Welcome back. First of all, apologies for not posting as frequently as I used to. As you might imagine, blogging is not my full time job and I'm currently extremely involved in a very exciting startup (something I'm going to write about soon). On weekends and evening I'm busy with 7mo infant to help care for and altogether that leaves me with very little time. But I'll try to make it better soon, since a lot is going on in the AI space and signs of cooling are visible now all over the place.
In this post I'd like to focus on the recent book by Gary Marcus and Ernest Davis, Rebooting AI. Let's jump in.
If you are a person who is not necessarily deeply involved in recent (recent 10 years or so) developments in AI and instead you've been building your image of the field based on flashy PR statements by various big companies (including Google, Facebook, Intel, IBM and numerous smaller players) - this is a book for you. The first part of the book goes thoroughly through various press releases and "revolutionary" products and tracks how these projects either spectacularly or quietly failed.

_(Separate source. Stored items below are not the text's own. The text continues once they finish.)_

Te -10.549 1.985 3.149
Te -10.629 5.87 3.129
Te -7.045 3.893 4.337
Te -7.047 7.853 4.335
Te -7.072 -7.852 4.371
Te -7.076 0.013 4.38
Ti -4.929 1.91 4.446
Ti -12.078 -3.924 4.478
Ti -5.007 -1.969 4.463
Ti -12.072 0.033 4.483
Ti -12.148 3.915 4.5
Te -7.154 -3.923 4.681
Te -10.495 -5.885 5.904
Te -10.498 -1.957 5.908
Te -3.412 -0.033 5.944
Te -10.551 5.873 5.942
Te -10.553 1.983 5.978
Ge -12.971 -3.923 6.98
Ge -5.806 -1.953 7.012
Ge -12.961 0.007 6.994
Ge -5.818 1.941 6.961
Ge -12.948 3.907 7.051
Te -14.589 -1.967 7.947
Te -7.451 3.917 7.911
Te -7.406 -3.917 8.041
Te -7.432 0.009 7.961
Te -14.575 1.947 7.996
Te -11.337 -3.92 9.187
Te -4.169 -1.946 9.195
Te -11.335 -0.014 9.2
Te -4.192 1.973 9.17
Te -11.309 3.903 9.234
Ge -5.826 3.917 10.117
Ge -5.753 -3.916 10.201
Ge -12.963 -1.955 10.153
Ge -5.802 0.012 10.166
Ge -12.945 1.952 10.199
Te -8.284 5.878 11.148
Te -8.231 -5.865 11.211
Te -8.232 -1.963 11.216
Te -15.387 0.014 11.204
Te -8.254 1.948 11.18
Ti -6.707 3.92 12.618
Te -11.721 -3.918 12.744
Ti -6.659 -3.911 12.68
Ti -13.847 -1.949 12.654
Ti -6.686 0.013 12.677
Ti -13.827 1.96 12.711
Te -11.686 -7.788 12.798
Te -11.687 -0.038 12.797
Te -11.673 3.883 12.813
Te -11.672 7.869 12.817
Te -8.302 5.885 13.898
Te -8.202 -5.858 14.024
Te -8.199 -1.96 14.028
Te -15.368 0.008 14.03
Te -8.215 1.969 14.008
Te -12.341 -5.929 15.057
Te -12.344 -1.876 15.058
Te -5.247 -0.022 15.131
Te -12.332 5.885 15.129
Te -12.4 2.002 15.173
Te -13.745 -3.911 16.803
Te -6.541 -1.983 16.781
Te -13.888 0.052 16.806
Te -6.726 1.921 16.775
Te -13.7 3.956 16.815

Relaxed structures from a DFT study of cyclo[CH2CH2CH2CHCHCH] adsorbed on Ru(10-11)

They can include metastable forms and reference structures, such as a clean host or a free molecule. Learned potentials proposed many of the starting structures, and made any amorphous part.

A slab (C6H9Ru56), relaxed in rev-vdW-DF2 with the first 28 atoms held:
71
Lattice="9.7555 0 0 -4.8777 9.4871 0 0 0 25" pbc="T T F"
Ru 3.493 0 6
Ru 8.371 1.355 6
Ru 3.493 2.711 6
Ru -1.385 4.066 6
Ru 3.493 5.421 6
Ru -1.385 6.777 6
Ru 3.493 8.132 6
Ru 0.866 0 6.343
Ru 5.743 1.355 6.343
Ru 0.866 2.711 6.343
Ru 5.744 4.066 6.343
Ru 0.866 5.421 6.343
Ru 5.744 6.777 6.343
Ru 0.866 8.132 6.343
Ru 7.241 0 8.058
Ru 2.363 1.355 8.058
Ru 7.241 2.711 8.058
Ru 2.363 4.066 8.058
Ru -2.515 5.421 8.058
Ru 2.363 6.777 8.058
Ru -2.515 8.132 8.058
Ru 4.614 0 8.401
Ru -0.264 1.355 8.401
Ru 4.614 2.711 8.401
Ru -0.264 4.066 8.401
Ru 4.614 5.421 8.401
Ru -0.264 6.777 8.401
Ru 4.614 8.132 8.401
Ru 6.103 1.361 10.145
Ru 1.222 8.143 10.146
Ru 1.218 0.011 10.162
Ru 1.227 2.718 10.153
Ru 6.101 4.07 10.151
Ru 1.218 5.427 10.152
Ru 6.097 6.782 10.157
Ru 8.383 0.018 10.507
Ru 3.462 1.359 10.481
Ru -1.376 2.696 10.499
Ru 3.475 4.07 10.489
Ru -1.408 5.433 10.481
Ru 3.473 6.783 10.485
Ru -1.41 8.141 10.49
Ru 5.014 0.002 12.139
Ru 5.013 2.714 12.139
Ru 0.113 4.102 12.135
Ru 5.011 5.417 12.144
Ru 0.135 6.787 12.148
Ru 0.096 1.37 12.23
Ru 5.014 8.11 12.154
Ru 7.195 1.362 12.418
Ru 2.383 2.763 12.443
Ru 7.216 4.072 12.426
Ru 2.339 5.432 12.422
Ru -2.521 6.748 12.426
Ru 2.328 8.137 12.412
Ru -2.463 9.457 12.503
H 4.718 8.156 14.214
C 1.595 1.409 14.29
C 0.151 1.541 14.398
H 2.196 2.372 14.397
C 2.291 0.197 14.647
H -0.178 2.571 14.59
H 3.346 0.328 14.915
H 8.113 0.472 15.002
C 4.931 8.622 15.222
C 9.185 0.522 15.268
H -2.89 7.64 15.288
C -3.321 8.641 15.467
H 4.429 7.939 15.926
H 9.226 0.889 16.314
H -3.143 8.864 16.539

A slab (C6H9Ru56), relaxed in rev-vdW-DF2 with the first 28 atoms held:
71
Lattice="9.7555 0 0 -4.8777 9.4871 0 0 0 25" pbc="T T F"
Ru 3.493 0 6
Ru 8.371 1.355 6
Ru 3.493 2.711 6
Ru -1.385 4.066 6
Ru 3.493 5.421 6
Ru -1.385 6.777 6
Ru 3.493 8.132 6
Ru 0.866 0 6.343
Ru 5.743 1.355 6.343
Ru 0.866 2.711 6.343
Ru 5.744 4.066 6.343
Ru 0.866 5.421 6.343
Ru 5.744 6.777 6.343
Ru 0.866 8.132 6.343
Ru 7.241 0 8.058
Ru 2.363 1.355 8.058
Ru 7.241 2.711 8.058
Ru 2.363 4.066 8.058
Ru -2.515 5.421 8.058
Ru 2.363 6.777 8.058
Ru -2.515 8.132 8.058
Ru 4.614 0 8.401
Ru -0.264 1.355 8.401
Ru 4.614 2.711 8.401
Ru -0.264 4.066 8.401
Ru 4.614 5.421 8.401
Ru -0.264 6.777 8.401
Ru 4.614 8.132 8.401
Ru 6.094 1.368 10.146
Ru 6.105 4.086 10.143
Ru 6.1 6.771 10.121
Ru 1.216 0.004 10.151
Ru 1.221 2.724 10.159
Ru 1.221 5.429 10.168
Ru 1.219 8.133 10.154
Ru 8.344 0.015 10.481
Ru 3.467 1.353 10.483
Ru 8.348 2.718 10.498
Ru 3.478 4.067 10.477
Ru -1.41 5.422 10.487
Ru 3.483 6.79 10.482
Ru -1.412 8.12 10.504
Ru 5.008 0.016 12.136
Ru 0.132 1.353 12.141
Ru 5.003 2.714 12.133
Ru 5.02 5.436 12.141
Ru 4.999 8.15 12.141
Ru 0.156 4.056 12.188
Ru 0.164 6.791 12.185
Ru 2.336 0.03 12.421
Ru 7.213 1.333 12.412
Ru 2.367 2.706 12.431
Ru 2.41 5.424 12.432
Ru 2.368 8.152 12.425
Ru -2.519 6.839 12.52
Ru 7.232 4.04 12.555
C -1.121 4.718 14.056
C -1.123 6.197 14.079
H -0.071 4.279 14.182
H -0.095 6.689 14.174
H 6.679 3.643 14.329
C -2.221 6.944 14.656
C 7.633 4.004 14.931
H 5.586 6.002 14.933
H -1.981 7.964 14.974
H 8.042 3.054 15.305
C 6.506 6.209 15.509
C 7.062 4.888 16.046
H 6.202 6.858 16.346
H 6.277 4.338 16.59
H -1.875 5.089 16.759

A slab (C6H9Ru56), relaxed in rev-vdW-DF2 with the first 28 atoms held:
71
Lattice="9.7555 0 0 -4.8777 9.4871 0 0 0 25" pbc="T T F"
Ru 3.493 0 6
Ru 8.371 1.355 6
Ru 3.493 2.711 6
Ru -1.385 4.066 6
Ru 3.493 5.421 6
Ru -1.385 6.777 6
Ru 3.493 8.132 6
Ru 0.866 0 6.343
Ru 5.743 1.355 6.343
Ru 0.866 2.711 6.343
Ru 5.744 4.066 6.343
Ru 0.866 5.421 6.343
Ru 5.744 6.777 6.343
Ru 0.866 8.132 6.343
Ru 7.241 0 8.058
Ru 2.363 1.355 8.058
Ru 7.241 2.711 8.058
Ru 2.363 4.066 8.058
Ru -2.515 5.421 8.058
Ru 2.363 6.777 8.058
Ru -2.515 8.132 8.058
Ru 4.614 0 8.401
Ru -0.264 1.355 8.401
Ru 4.614 2.711 8.401
Ru -0.264 4.066 8.401
Ru 4.614 5.421 8.401
Ru -0.264 6.777 8.401
Ru 4.614 8.132 8.401
Ru 1.223 0.007 10.125
Ru 6.102 1.353 10.159
Ru 1.234 2.709 10.162
Ru 6.098 4.072 10.156
Ru 1.22 5.428 10.156
Ru 6.111 6.789 10.164
Ru 1.224 8.149 10.159
Ru 8.361 0.004 10.477
Ru 3.472 1.357 10.486
Ru 8.352 2.724 10.479
Ru 3.469 4.065 10.485
Ru -1.41 5.431 10.482
Ru 3.477 6.774 10.48
Ru -1.407 8.139 10.483
Ru 0.1 1.372 12.129
Ru 5.041 2.728 12.124
Ru 0.14 4.068 12.136
Ru 5.015 5.432 12.138
Ru 0.164 6.768 12.121
Ru 4.978 8.131 12.131
Ru 5.027 0.005 12.183
Ru 7.244 1.367 12.433
Ru 7.23 4.079 12.43
Ru 2.352 5.419 12.429
Ru 2.367 8.129 12.433
Ru 2.305 0.005 12.542
Ru 2.362 2.722 12.471
Ru -2.514 6.771 12.469
H 4.667 0.008 14.23
C -1.343 9.486 14.205
H 3.378 2.148 14.345
H -1.461 7.334 14.324
C 2.746 1.22 14.376
C -2.111 8.25 14.366
H -4.722 9.449 14.644
H 1.033 2.126 15.337
H 5.956 7.303 15.328
C 1.683 1.245 15.465
C -3.169 8.196 15.459
C -4.033 9.455 15.514
H 2.21 1.377 16.432
H -2.635 8.071 16.423
H -4.664 9.446 16.417

A slab (C6H9Ru56), relaxed in rev-vdW-DF2 with the first 28 atoms held:
71
Lattice="9.7555 0 0 -4.8777 9.4871 0 0 0 25" pbc="T T F"
Ru 3.493 0 6
Ru 8.371 1.355 6
Ru 3.493 2.711 6
Ru -1.385 4.066 6
Ru 3.493 5.421 6
Ru -1.385 6.777 6
Ru 3.493 8.132 6
Ru 0.866 0 6.343
Ru 5.743 1.355 6.343
Ru 0.866 2.711 6.343
Ru 5.744 4.066 6.343
Ru 0.866 5.421 6.343
Ru 5.744 6.777 6.343
Ru 0.866 8.132 6.343
Ru 7.241 0 8.058
Ru 2.363 1.355 8.058
Ru 7.241 2.711 8.058
Ru 2.363 4.066 8.058
Ru -2.515 5.421 8.058
Ru 2.363 6.777 8.058
Ru -2.515 8.132 8.058
Ru 4.614 0 8.401
Ru -0.264 1.355 8.401
Ru 4.614 2.711 8.401
Ru -0.264 4.066 8.401
Ru 4.614 5.421 8.401
Ru -0.264 6.777 8.401
Ru 4.614 8.132 8.401
Ru 1.221 0.013 10.145
Ru 1.233 2.717 10.146
Ru 1.22 5.422 10.145
Ru 6.1 6.788 10.143
Ru 1.222 8.134 10.144
Ru 6.12 1.358 10.16
Ru 6.121 4.078 10.159
Ru 3.507 1.363 10.485
Ru 8.342 2.714 10.488
Ru 3.506 4.069 10.485
Ru -1.403 5.431 10.484
Ru 3.476 6.78 10.481
Ru -1.402 8.139 10.483
Ru 3.475 9.486 10.482
Ru 0.147 1.363 12.125
Ru 0.15 4.064 12.124
Ru 4.994 5.474 12.147
Ru 0.127 6.77 12.142
Ru 5 8.148 12.143
Ru 0.116 9.452 12.145
Ru 4.999 2.717 12.159
Ru 2.336 0.01 12.419
Ru 2.333 2.716 12.416
Ru 2.339 5.421 12.419
Ru -2.539 6.843 12.413
Ru 2.34 8.079 12.416
Ru 7.253 1.295 12.548
Ru 7.253 4.143 12.55
H 8.338 1.355 14.034
H -1.415 4.074 14.029
C 5.345 2.721 14.3
C 6.077 1.461 14.401
C 6.08 3.98 14.402
H 5.468 0.587 14.664
H 4.305 2.723 14.66
H 5.473 4.856 14.664
C 7.482 1.451 14.901
C 7.485 3.985 14.899
H 7.71 0.533 15.462
H -2.036 4.903 15.457
C 7.902 2.718 15.646
H -0.765 2.716 15.814
H 7.408 2.719 16.633

A slab (C6H9Ru56), relaxed in rev-vdW-DF2 with the first 28 atoms held:
71
Lattice="9.7555 0 0 -4.8777 9.4871 0 0 0 25" pbc="T T F"
Ru 3.493 0 6
Ru 8.371 1.355 6
Ru 3.493 2.711 6
Ru -1.385 4.066 6
Ru 3.493 5.421 6
Ru -1.385 6.777 6
Ru 3.493 8.132 6
Ru 0.866 0 6.343
Ru 5.743 1.355 6.343
Ru 0.866 2.711 6.343
Ru 5.744 4.066 6.343
Ru 0.866 5.421 6.343
Ru 5.744 6.777 6.343
Ru 0.866 8.132 6.343
Ru 7.241 0 8.058
Ru 2.363 1.355 8.058
Ru 7.241 2.711 8.058
Ru 2.363 4.066 8.058
Ru -2.515 5.421 8.058
Ru 2.363 6.777 8.058
Ru -2.515 8.132 8.058
Ru 4.614 0 8.401
Ru -0.264 1.355 8.401
Ru 4.614 2.711 8.401
Ru -0.264 4.066 8.401
Ru 4.614 5.421 8.401
Ru -0.264 6.777 8.401
Ru 4.614 8.132 8.401
Ru 6.099 1.36 10.146
Ru 6.106 4.072 10.13
Ru 1.229 5.43 10.146
Ru 1.23 8.135 10.132
Ru 1.225 -0.001 10.16
Ru 1.22 2.723 10.154
Ru 6.098 6.786 10.162
Ru 3.472 1.359 10.487
Ru 8.352 2.717 10.48
Ru 3.484 4.087 10.496
Ru -1.395 5.427 10.485
Ru 3.482 6.786 10.49
Ru -1.405 8.135 10.484
Ru 3.486 9.483 10.499
Ru 5.019 0.011 12.144
Ru 0.127 1.385 12.134
Ru 5.004 2.707 12.142
Ru 0.139 6.784 12.147
Ru 0.136 4.075 12.15
Ru 4.98 5.447 12.2
Ru 5.042 8.162 12.243
Ru 2.393 0.049 12.436
Ru 7.209 1.383 12.419
Ru 2.345 2.703 12.426
Ru 7.222 4.058 12.402
Ru -2.471 6.762 12.44
Ru 2.341 5.389 12.472
Ru 2.319 8.156 12.451
C 3.884 7.572 14.021
C 4.057 6.091 14.1
H 3.041 5.599 14.325
H 2.835 7.978 14.309
H -2.84 6.188 14.434
C 4.962 8.449 14.425
H 4.653 9.483 14.62
H 5.206 4.561 15.153
C 4.981 5.635 15.247
C 6.27 6.453 15.322
H -2.791 8.512 15.264
C -3.736 7.955 15.391
H 4.438 5.77 16.205
H -2.877 6.128 16.182
H -4.099 8.201 16.41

Reading the first several chapters you get the feeling of a breeze slowly blowing away the fog of the corporate propaganda and shining light on a much different picture than what big corp PR tries to maintain. And that picture is not that there has been no progress at all, but that the systems widely hailed as "pre-AGI" (those in the know can giggle here for a bit), systems that supposedly solved language translation, speech recognition, image recognition and so on are littered with limitations and are extremely fragile, brittle. This is not unlike something you could read in this blog every now and then, but in the book these examples are condensed, distilled and the whole narrative sounds almost like a round fired from a machine gun, one hit after another.
The main premise of the book could be summarized in several points:
- The actual capabilities of the contemporary AI systems (mostly dominated by more or less deep learning solutions) are actually much less impressive than one is led to believe
- Even though the leaders of the deep learning movement appear to indicate that systems which are learning end-to-end are deemed to be superior than hybrid (combining pattern matching and learning with some other more symbolic methods), the actual top performing examples prove the contrary with examples such as Alpha Go being clearly a hybrid (utilizing tree search etc.).
- Current deep learning models are black boxes and have surprising failure modes, hence cannot be trusted in important applications.
- Authors note that vast crowds of people who currently call themselves AI researches have highly inadequate knowledge of psychology and neuroscience to be able to even frame the actual magnitude of the problems they are claiming to solve.
- The book appears to argue for more hybrid approaches to leverage the best of both worlds, symbolic good old fashioned AI (GOFAI) with the new wave deep learning AI.
I agree with most of these observations except the last point which gives me somewhat mixed feelings and whether I agree with it or not depends strictly on the context.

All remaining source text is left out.